The consortium, formed by Hitachi and the former Bombardier Transportation business taken over by Alstom in January, will build and maintain 54 trains for the first section of track from London Euston station to Birmingham in central England, according to a statement Thursday from HS2 Ltd.

The decision will support or create thousands of jobs and boost Britain’s two main train factories, the historic Litchurch Lane works in Derby, central England, now run by Alstom, and Hitachi’s newer Newton Aycliffe plant in the northeast. Manufacture of the 200-meter long, eight-car trains begins in 2025.

HS2 suffered a blow last month when Prime Minister Boris Johnson’s government scrapped most of a planned eastward extension to Leeds in Yorkshire as the cost of Europe’s biggest infrastructure project climbed above 100 billion pounds. A the same time, it confirmed that the western arm would continue north to Manchester.

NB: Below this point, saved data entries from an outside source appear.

Laboratory data

| compound | birefringence, experimental |
|---|---|
| Al2SiO5 (at 589 nm, kyanite) | 0.015 |
| CaCO3 (R-3c, at 400 nm, calcite) | 0.184 |
| Rb2Fe(SO4)2(H2O)6 (at 589 nm, monoclinic Tutton's salt) | 0.0162 |
| Ca3(PO4)2 (α) | 0.003 |
| BeAl2O4 (at 589 nm, chrysoberyl) | 0.009 |
| (NH4)2Cu(SO4)2(H2O)6 (at 589 nm, monoclinic Tutton's salt) | 0.0144 |
| Be3Al2Si6O18 (at 589 nm, beryl, red gem) | 0.008 |
| BaTiO3 | 0.07 |
| KAlSiO4 (at 589 nm, kaliophilite) | 0.005 |
| Al2Si2O5(OH)4 (halloysite) | 0.002 |
| CaMgSi2O6 (C2/c, diopside) | 0.025 |
| ZrO2 (at 589 nm, baddeleyite) | 0.07 |
| SiO2 (at 200 nm, quartz) | 0.013 |
| Ca5(SiO4)2(CO3) (at 589 nm, spurrite) | 0.04 |
| TiO2 (I41/amd, at 589 nm, anatase, maximum birefringence) | 0.061 |
| ZrSiO4 (I41/amd, at 589 nm, zircon) | 0.055 |
| ZnCO3 (R-3c, at 589 nm, smithsonite) | 0.23 |
| MnSiO3 (at 589 nm, rhodonite) | 0.013 |
| SnO2 (P42/mnm, at 578 nm, cassiterite, 289 K) | 0.0973 |
| Al2O3 (R-3c, corundum) | 0.01 |
| SiO2 (at 632.8 nm, quartz) | 0.00906 |
| LiAlSi4O10 (at 589 nm, petalite) | 0.014 |
| Mg(OH)2 (at 589 nm, brucite) | 0.019 |
| Ni3(AsO4)2(H2O)8 (at 589 nm, annabergite) | 0.065 |
| NaNO3 (at 589 nm, nitratite, uniaxial negative) | 0.251 |
| LiTaO3 (R3c, stoichiometric, negative sign) | 0.002 |
| CaCO3 (at 589 nm) | 0.172 |
| CaMg(CO3)2 (R-3, dolomite) | 0.18 |
| Ca2Al(AlSi3O10)(OH)2 (at 589 nm, prehnite) | 0.03 |
| PbSO4 (at 589 nm, anglesite, natural gem crystal) | 0.017 |
| Ba3(ZnB5O10)PO4 (at 1064 nm) | 0.033 |
| CaAl2Si6O16(H2O)4 (yugawaralite) | 0.012 |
Take the band gap of NH4H2PO4 to be 6.8 eV.

For BaSrTa2(NO2)2, Eg = 1.95 eV.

Table 6. Gap of some solids
Material	E_g (eV)
UAlRh	0
Al2Mg3	0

“We are excited to be pioneering the next generation of high speed rail in the U.K. as part of our joint venture with Alstom,” Hitachi Rail Chief Executive Officer Andrew Barr said in the release. “This British-built bullet train will be the fastest in Europe.”

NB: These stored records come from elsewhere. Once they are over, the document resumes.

- Si3N4 (nominal average): linear thermal expansion coefficient (lab-measured) 3.2 10⁻⁶/K
- Ag (273 to 1173 K): linear thermal expansion coefficient (lab-measured) 22 10⁻⁶/K
- Th0.8Eu0.2O1.9 (293 to 1473 K): linear thermal expansion coefficient (lab-measured) 9.3 10⁻⁶/K
- Te (273 to 373 K): linear thermal expansion coefficient (lab-measured) 17 10⁻⁶/K
- Pd (linear term at 0 C of quadratic fit to measured length, 273 K): linear thermal expansion coefficient (lab-measured) 12 10⁻⁶/K
- Dy (P63/mmc, hcp, 298 to 773 K): linear thermal expansion coefficient (lab-measured) 10 10⁻⁶/K
- BaGa4Se7 (monoclinic, along b): linear thermal expansion coefficient (lab-measured) 11 10⁻⁶/K
- Mo2B5 (1300 to 2300 K): linear thermal expansion coefficient (lab-measured) 9.9 10⁻⁶/K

Measurements on C10H6Br2CuI4N2 (P-1, 293 K) yield a unit cell of 18.18 Å³ per atom.

By experiment, one obtains for NaMgF3 (Pnma, 200 K) a unit cell of a = 5.484 Å, b = 7.651 Å, c = 5.345 Å, 11.21 Å³ per atom.

Measurements on Sr8Ga16Ge30 (Pm-3n, ceramic, type-I clathrate) yield a unit cell of a = 10.731 Å.

By experiment, one obtains for C7H4Br2O (P21/m, 123 K) a unit cell of 12.96 Å³ per atom.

The bandgap is 0 eV for Pt2Y3, 0 eV for CePtAl3, 1.88 eV for Cs2PtBr6 and 0 eV for La3Pt4.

Reported measurements

FeSe2 (Pnnm, film): Limit of single-phase Co substitution for Fe in marcasite FeSe2 films selenized at 350 °C: Fe1-xCoxSe2 stays marcasite, its lattice constants growing with x, until the cubic pyrite phase starts to appear at x = 0.62 | lab-measured | value 0.62 Co fraction x = Co/(Fe+Co)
Measured properties

- CaSiO3 (β (wollastonite)): density (experimental) 2.9 g/cm³
- Ba2PbO4 (tetragonal): density (experimental) 7.3 g/cm³
- Hg2Cl2: density (experimental) 7.2 g/cm³
- Hg (solid, 233 K): density (experimental) 14 g/cm³
- Ag0.82La3SnS7 (hexagonal, calculated from lattice parameters, 298 K): density (experimental) 5 g/cm³
- NaCrSi2O6 (C2/c, kosmochlor (pyroxene)): density (experimental) 3.6 g/cm³
- Fe (given as specific gravity): density (experimental) 7.8 g/cm³
- Ni9S8 (C222, godlevskite, calculated from X-ray cell): density (experimental) 5.3 g/cm³
- B10.4C (boron-rich limit of homogeneity range): density (experimental) 2.5 g/cm³
- NaCa4(Al9Si27)O72(H2O)30 (stilbite): density (experimental) 2.2 g/cm³
- Zr(SO4)2 (Pnma, α): density (experimental) 3.7 g/cm³
- Li2ZnGeS4 (α, orthorhombic, calculated from X-ray cell): density (experimental) 2.9 g/cm³
- GeSb4Te7 (trigonal, calculated from lattice parameters): density (experimental) 6.5 g/cm³
- Tl2O3: density (experimental) 10 g/cm³
- Ca2SiO4 (larnite, printed as specific gravity): density (experimental) 3.3 g/cm³
- SrFe12O19 (P63/mmc, magnetoplumbite): density (experimental) 5.1 g/cm³
- Y3Fe5O12 (Ia-3d, garnet): density (experimental) 5.2 g/cm³
- Gd (α, hcp, 293 K): density (experimental) 7.9 g/cm³
- K2Na6Be4Si14O36(H2O)9 (lovdarite, calculated from X-ray cell): density (experimental) 2.3 g/cm³
- Mn2O3: density (experimental) 4.9 g/cm³
- HfC (face-centered cubic, theoretical density from lattice): density (experimental) 13 g/cm³
- CdGd6Si2S14 (hexagonal, calculated from X-ray cell): density (experimental) 5.3 g/cm³
- CuSe (klockmannite (deformed covellite), 298 K): density (experimental) 6.1 g/cm³
- B (tetragonal (192 atoms per cell)): density (experimental) 2.4 g/cm³
- GeO2 (P42/mnm, argutite, from X-ray cell): density (experimental) 6.3 g/cm³
- Co(NH3)4(H2O)2TlCl6 (Pa-3, X-ray density): density (experimental) 2.7 g/cm³
- Ti (near STP): density (experimental) 4.5 g/cm³
- NH4Cl (sal ammoniac, α): density (experimental) 1.5 g/cm³
- Fe0.903S (pyrrhotite, natural crystal, initial density of shock sample): density (experimental) 4.6 g/cm³
- Na2SO4(H2O)10 (P21/c, mirabilite): density (experimental) 1.5 g/cm³
- Sr3TiSi4O12(OH)(H2O)2 (ohmilite): density (experimental) 3.4 g/cm³
- C (diamond, CVD diamond): density (experimental) 3.5 g/cm³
The band gap in KBi3S5 amounts to 1.26 eV. With a band gap of about 2.2 eV, KSmGeSe4 is a semiconductor. Take the band gap of KHfCuS3 to be around 1.7 eV. How wide is the band gap in K10Zn4Ge4S17? It's approximately 3.34 eV.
For PdCoO2, the bandgap is zero.

For cobalt monoarsenide, the bandgap is zero.

Co2Nb has a bandgap of 0 eV. It is a metal.

La2CoIrO6 is characterized by a bandgap of 0.26 eV.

The contract will tap Hitachi’s advanced-welding facility in Newton Aycliffe, a new production line at the Alstom factory in Derby and the French firm’s wheel-unit manufacturing facility in Crewe, sustaining more than 500 jobs directly and about 2,000 in the wider supply chain.

Maintenance will be provided at an Alstom facility in Birmingham under a 12-year deal.

The contract was due to be awarded in late 2019 but suffered a series of delays. The original bidders included Germany’s Siemens AG, which has taken legal steps over the tender process, Spain’s Construcciones y Auxiliar de Ferrocarriles SA, and Alstom’s main French arm with a variant of its TGV.